Q. What is “e-discovery”?
The term “e-discovery” describes the production of electronic files and metadata. It may include everything from cell phone messages, emails, flash drives, back-up tapes and computer hard drives. It can be anything stored on an electronic device.
Q. Why should I be concerned about “e-discovery”?
E-discovery can be important in lawsuits, because it may provide information to win or lose a case. If you anticipate litigation and have relevant information in electronic files, you must save them. In certain cases, Illinois law requires a party to preserve electronic files even before litigation begins.
Q. What can happen if a party destroys “e-discovery”?
Destroying relevant files is called spoliation. If a court learns of spoliation, it can impose severe sanctions against the spoliating party, including entry of a default judgment (the non-spoliating party wins), drawing an adverse inference (deciding an important fact in the non-spoliating party’s favor) or imposing monetary sanctions.

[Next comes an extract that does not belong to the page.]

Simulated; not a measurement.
{"reaction": "FeCpMe(CO)2 → FeMe(CO)2 + Cp", "what": "Loss of Cp from dicarbonyl(cyclopentadienyl)(methyl)iron as a radical, in the gas", "ligands": {"Cp": "cyclopentadienyl", "Me": "methyl", "CO": "carbonyl"}, "about": "Each species is calculated as one uncharged molecule in vacuum, in its lowest form found, whatever its form in a real solid, liquid or vapour. Molecules are chosen to fill series, and some have never been made.", "series": ["Loss of Cp from FeCp(CO)2Z as a radical, in the gas"], "method": {"program": "The DFT code, in Gaussian basis sets, with all electrons and scalar relativity (X2C).", "structures": "Shapes, conformers and spins were searched with the learned potential OrbMol-v2. The lowest few of each spin were then relaxed in PBE0-D3(BJ), which also gave the harmonic vibrations. That used x2c-TZVPPall on C and H, and the energies' basis on other atoms.", "energies": "Single points on those structures, each with a search for lower electronic states, in x2c-TZVPPall (quadruple zeta from K on) with added diffuse functions, and with no counterpoise correction. Open shells are unrestricted, and so is a singlet where that lowers it. Each species has the spin that is lowest in ωB97M-V, which is the main method. ωB97M(2) is a double hybrid. Its second-order term can fail badly for a partly filled d shell, above all in the first row.", "CCSD(T)": "On restricted Hartree–Fock orbitals, in x2c-TZVPPall, plus MP2's change on going to x2c-QZVPPall with added diffuse functions. Hf to Hg instead have cc-pwCVTZ-PP and cc-pwCVQZ-PP, with core potentials. The valence is correlated, with any shells just under it, and the rest is frozen. It isn't extrapolated to a complete basis.", "thermal_terms": "An ideal gas at 1 bar, of rigid rotors with PBE0-D3(BJ)'s unscaled harmonic vibrations. The entropy of modes under about 100 cm⁻¹ is damped by Grimme's formula. Only one conformer counts, so entropies and free energies of floppy molecules are rough. All the methods share these terms, and the spin–orbit shift.", "charges_and_bond_orders": "Intrinsic charges and spin populations come from the DFT code's own form of intrinsic atomic orbitals, and bond orders are Wiberg–Mayer indices in similar orbitals.", "spin_orbit_coupling": "Only degenerate radicals' first-order lowering is counted, from their PBE0 orbitals, or for a free atom from the DFT code's built-in PBE atom."}, "check_against_measurements": "This reaction counts as unchecked, as the check had too few cases like it. On 30 measured transition metals' bond enthalpies (nearly all to F, Cl or methyl, and none of them to Zr or Hf), ωB97M-V is off by a mean of 18 kJ/mol (4.8%), and passes the marks that were set beforehand.", "check_of_the_search": "Of 139 random reactions that were searched again, with 2.5 times the effort and other random starts, 0 of 263 species and 2 of 32 saddles came out over 4 kJ/mol lower. The largest fall in a barrier was 41 kJ/mol (13%). The reaction enthalpies moved by a mean of 0.1 kJ/mol (0.04%). That leaves out 1 whose repeat hadn't ended.", "doubts": ["Some of these results are doubtful; see the notes after them."], "products_less_reactants": {"enthalpy_at_298_K_kJ_per_mol": {"ωB97M-V": 341.8, "PBE0-D3(BJ)": 332.3, "r²SCAN-D4": 394.3, "ωB97M(2)": 583.8, "CCSD(T)": 440.9}, "agreement": "The 5 values agree on its sign. They span 251 kJ/mol, or 74% of ωB97M-V's.", "its_parts_kJ_per_mol": {"ωB97M-V electronic energy": 366.8, "spin–orbit shift": 0.0, "PBE0-D3(BJ) zero-point energy": -35.1, "heating to 298 K": 10.1}, "PBE0-D3(BJ)_entropy_at_298_K_J_per_mol_K": 260, "ωB97M-V_Gibbs_energy_at_1_bar_kJ_per_mol": {"298 K": 264, "500 K": 213, "700 K": 162}, "D3(BJ)_dispersion's_part_of_PBE0's_value_kJ_per_mol": 19.9}, "the_broken_bond_in_PBE0-D3(BJ)": {"ligand": "Cp", "binds": "by 5 of its 5 possible donor atoms", "distances_Å": {"Fe–C": [2.091, 2.092, 2.093, 2.094, 2.1]}, "sum_of_those_bonds'_orders": 1.23, "ligand's_intrinsic_charge_e": -0.29, "ligand's_Bader_charge_e": -0.22, "electronic_energy_to_part_the_unrelaxed_fragments_kJ_per_mol": 503, "their_relaxation_afterwards_kJ_per_mol": {"the rest": -132, "the ligand": -13}}, "ceilings_on_the_rate": {"method": "A rough ceiling, as no path was searched: the equilibrium constant, times the rate at which the two products would rejoin if every collision of hard spheres 5 Å across did so, and at most kT/h. A barrier to rejoining, a change of spin or the need to line up makes the real rate lower, perhaps by powers of ten. It's the forward rate alone, in the high-pressure limit, so a small molecule at a reactor's pressure can be far slower, and a surface far faster. The rates aren't checked against measurements, and an error of 10 kJ/mol changes one 8-fold at 300 °C. The methods share their entropies, whose error can be tenfold too, and isn't in the spread.", "200 °C": {"log10_of_the_rate_per_s": {"ωB97M-V": -14.5, "PBE0-D3(BJ)": -13.5, "r²SCAN-D4": -20.3, "ωB97M(2)": -41.2, "CCSD(T)": -25.4}, "spread_across_methods_in_powers_of_ten": 27.8, "in_ωB97M-V": {"set_by": "the products' parting", "ΔH_kJ_per_mol": 344, "log10_of_the_prefactor_of_exp(−ΔH/RT)_per_s": 23.5}}, "300 °C": {"log10_of_the_rate_per_s": {"ωB97M-V": -8.0, "PBE0-D3(BJ)": -7.1, "r²SCAN-D4": -12.8, "ωB97M(2)": -30.1, "CCSD(T)": -17.0}, "spread_across_methods_in_powers_of_ten": 22.9, "in_ωB97M-V": {"set_by": "the products' parting", "ΔH_kJ_per_mol": 344, "log10_of_the_prefactor_of_exp(−ΔH/RT)_per_s": 23.4}}, "400 °C": {"log10_of_the_rate_per_s": {"ωB97M-V": -3.4, "PBE0-D3(BJ)": -2.7, "r²SCAN-D4": -7.5, "ωB97M(2)": -22.2, "CCSD(T)": -11.1}, "spread_across_methods_in_powers_of_ten": 19.5, "in_ωB97M-V": {"set_by": "the products' parting", "ΔH_kJ_per_mol": 344, "log10_of_the_prefactor_of_exp(−ΔH/RT)_per_s": 23.3}}}, "species": [{"species": "FeCpMe(CO)2", "name": "dicarbonyl(cyclopentadienyl)(methyl)iron", "formula": "C8H8FeO2", "spin": "singlet", "spins_tried": ["singlet", "triplet", "quintet"], "starts_relaxed": {"by the learned potential": 38, "by DFT, until clearly higher": 4}, "in_PBE0-D3(BJ)": {"bonds_to_the_centre": [{"ligand": "Cp", "count": 1, "binds": "by 5 of its 5 possible donor atoms", "distances_Å": {"Fe–C": [2.091, 2.092, 2.093, 2.094, 2.1]}, "sum_of_those_bonds'_orders": 1.23, "ligand's_intrinsic_charge_e": -0.29}, {"ligand": "Me", "count": 1, "distances_Å": {"Fe–C": 2.028}, "bond_order": 0.66, "relaxed_force_constant_N_per_m": 183, "ligand's_intrinsic_charge_e": -0.26}, {"ligand": "CO", "count": 2, "distances_Å": {"Fe–C": 1.739}, "bond_order": 0.96, "relaxed_force_constant_N_per_m": 341, "ligand's_intrinsic_charge_e": -0.07}], "angles_degrees": {"C–Fe–C": [86, 94], "C–Fe–Cp": [122, 128]}, "centre's_charge_e": {"intrinsic": 0.7, "Bader": 0.81}, "dipole_moment_D": 2.85, "highest_filled_level_eV": -6.81, "orbital_gap_eV": 6.23, "zero_point_energy_kJ_per_mol": 368.3, "entropy_at_298_K_J_per_mol_K": 422, "strongest_harmonic_infrared_bands_[cm⁻¹,km/mol]": [[604, 67], [628, 80], [674, 66], [2082, 920], [2124, 785]], "atoms_Å": "Fe 0.000 0.000 0.000; C 0.417 1.909 -0.746; C 0.499 1.922 0.659; C -0.777 1.546 1.180; C -1.636 1.314 0.084; C -0.910 1.524 -1.109; H 1.221 2.129 -1.430; H 1.377 2.155 1.240; H -1.037 1.456 2.222; H -2.657 0.976 0.146; H -1.288 1.415 -2.113; C -1.352 -1.510 0.067; H -1.935 -1.422 0.986; H -0.910 -2.508 0.045; H -2.022 -1.420 -0.789; C 0.855 -0.870 1.240; O 1.394 -1.444 2.067; C 0.744 -0.882 -1.301; O 1.210 -1.466 -2.165"}}, {"species": "FeMe(CO)2", "name": "dicarbonyl(methyl)iron", "formula": "C3H3FeO2", "spin": "quartet", "⟨S²⟩_in_ωB97M-V": 3.826, "spins_tried": ["doublet", "quartet"], "electronic_energies_of_other_low_spins_over_this_one_kJ_per_mol": {"doublet": {"ωB97M-V": 23.8, "PBE0-D3(BJ)": 19.2, "r²SCAN-D4": -23.0, "ωB97M(2)": -88.7}}, "starts_relaxed": {"by the learned potential": 34, "by DFT, until clearly higher": 2}, "in_PBE0-D3(BJ)": {"bonds_to_the_centre": [{"ligand": "Me", "count": 1, "distances_Å": {"Fe–C": 2.005}, "bond_order": 0.54, "relaxed_force_constant_N_per_m": 186, "ligand's_intrinsic_charge_e": -0.56}, {"ligand": "CO", "count": 2, "distances_Å": {"Fe–C": 1.912}, "bond_order": 0.67, "relaxed_force_constant_N_per_m": 133, "ligand's_intrinsic_charge_e": -0.19}], "angles_degrees": {"C–Fe–C": [112, 123]}, "centre's_charge_e": {"intrinsic": 0.95, "Bader": 0.96}, "centre's_intrinsic_spin_population": 3.12, "dipole_moment_D": 1.31, "highest_filled_level_eV": -5.81, "orbital_gap_eV": 2.83, "zero_point_energy_kJ_per_mol": 127.9, "entropy_at_298_K_J_per_mol_K": 396, "strongest_harmonic_infrared_bands_[cm⁻¹,km/mol]": [[330, 42], [362, 77], [523, 37], [2067, 2106], [2160, 353]], "atoms_Å": "Fe 0.000 0.000 0.000; C 1.503 -1.326 -0.069; H 2.477 -0.832 -0.138; H 1.400 -1.965 -0.952; H 1.518 -1.981 0.807; C -1.725 -0.416 0.713; O -2.686 -0.805 1.176; C -0.027 1.605 -1.038; O 0.105 2.519 -1.700"}}, {"species": "Cp", "name": "cyclopentadienyl radical", "formula": "C5H5", "smiles": "[CH]1C=CC=C1", "spin": "doublet", "⟨S²⟩_in_ωB97M-V": 0.767}], "notes_on_the_results": {"doubts": ["ωB97M-V's reaction energy is 99 kJ/mol below CCSD(T)'s 466 (both electronic), so the main value is unsure.", "The reaction energy by ωB97M(2) lies 189 kJ/mol outside the range of ωB97M-V, PBE0-D3(BJ) and r²SCAN-D4. Either side may be wrong, as where one determinant describes a species badly.", "The methods disagree on the spin of FeMe(CO)2: the doublet is lower in r²SCAN-D4 and ωB97M(2). Every value is for the quartet.", "CCSD(T) is unsure for FeCpMe(CO)2, whose T1 diagnostic is 0.051.", "CCSD(T) is unsure for FeMe(CO)2, whose T1 diagnostic is 0.041."]}, "run_times": ["search over shapes, conformers and spins, with the learned potential OrbMol-v2, 3 runs (9 to 19 atoms): 20 to 198 s each on 4 vCPUs (AMD EPYC, Intel Xeon).", "PBE0-D3(BJ) relaxations and vibrations, in the DFT code (19 atoms): 659 s on 8 vCPUs (AMD EPYC).", "single points in four functionals, with PBE0's charges and bond orders, in the DFT code (19 atoms): 751 s on 8 vCPUs (AMD EPYC).", "PBE0-D3(BJ) relaxations and vibrations, in the DFT code, 2 runs (9 to 10 atoms): 28 to 869 s each on 4 vCPUs (AMD EPYC).", "single points in four functionals, with PBE0's charges and bond orders, in the DFT code, 3 runs (9 to 10 atoms): 54 to 217 s each on 4 vCPUs (AMD EPYC).", "CCSD(T) in a triple-zeta basis, and MP2 in a quadruple-zeta one, in the DFT code (19 atoms): 993 s on 32 vCPUs (AMD EPYC).", "CCSD(T) in a triple-zeta basis, and MP2 in a quadruple-zeta one, in the DFT code (9 atoms): 579 s on 16 vCPUs (AMD EPYC).", "CCSD(T) in a triple-zeta basis, and MP2 in a quadruple-zeta one, in the DFT code (10 atoms): 66 s on 8 vCPUs (AMD EPYC).", "PBE0-D3(BJ) single points of the two unrelaxed fragments, in the DFT code (9 atoms): 17 s on 8 vCPUs (AMD EPYC)."]}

Claims involving spoliation of electronic files can be expensive and time consuming, especially if an IT expert must examine the extent of the destruction.
Q. What is “Metadata”?
The term “metadata” describes two kinds of information about electronic files: application and system. “Application metadata” is created as a function of the application software used to create the document or file, and includes information about modifications to the file, prior edits and editorial comments. “System metadata” is stored outside of the file, and includes information such as the title of the document and the user identification of the computer.
Q. What files must I save?
Illinois cases are not clear on exactly what a party must save; it generally depends on the facts of a particular case. We advise our clients to err on the side of caution and save everything they think might be relevant if they reasonably anticipate litigation.
Q. How can I reduce the cost of e-discovery?
E-discovery can be notoriously expensive. We try to meet with the opposing lawyers early in our cases to agree on what documents each party should save and how they expect to produce their documents.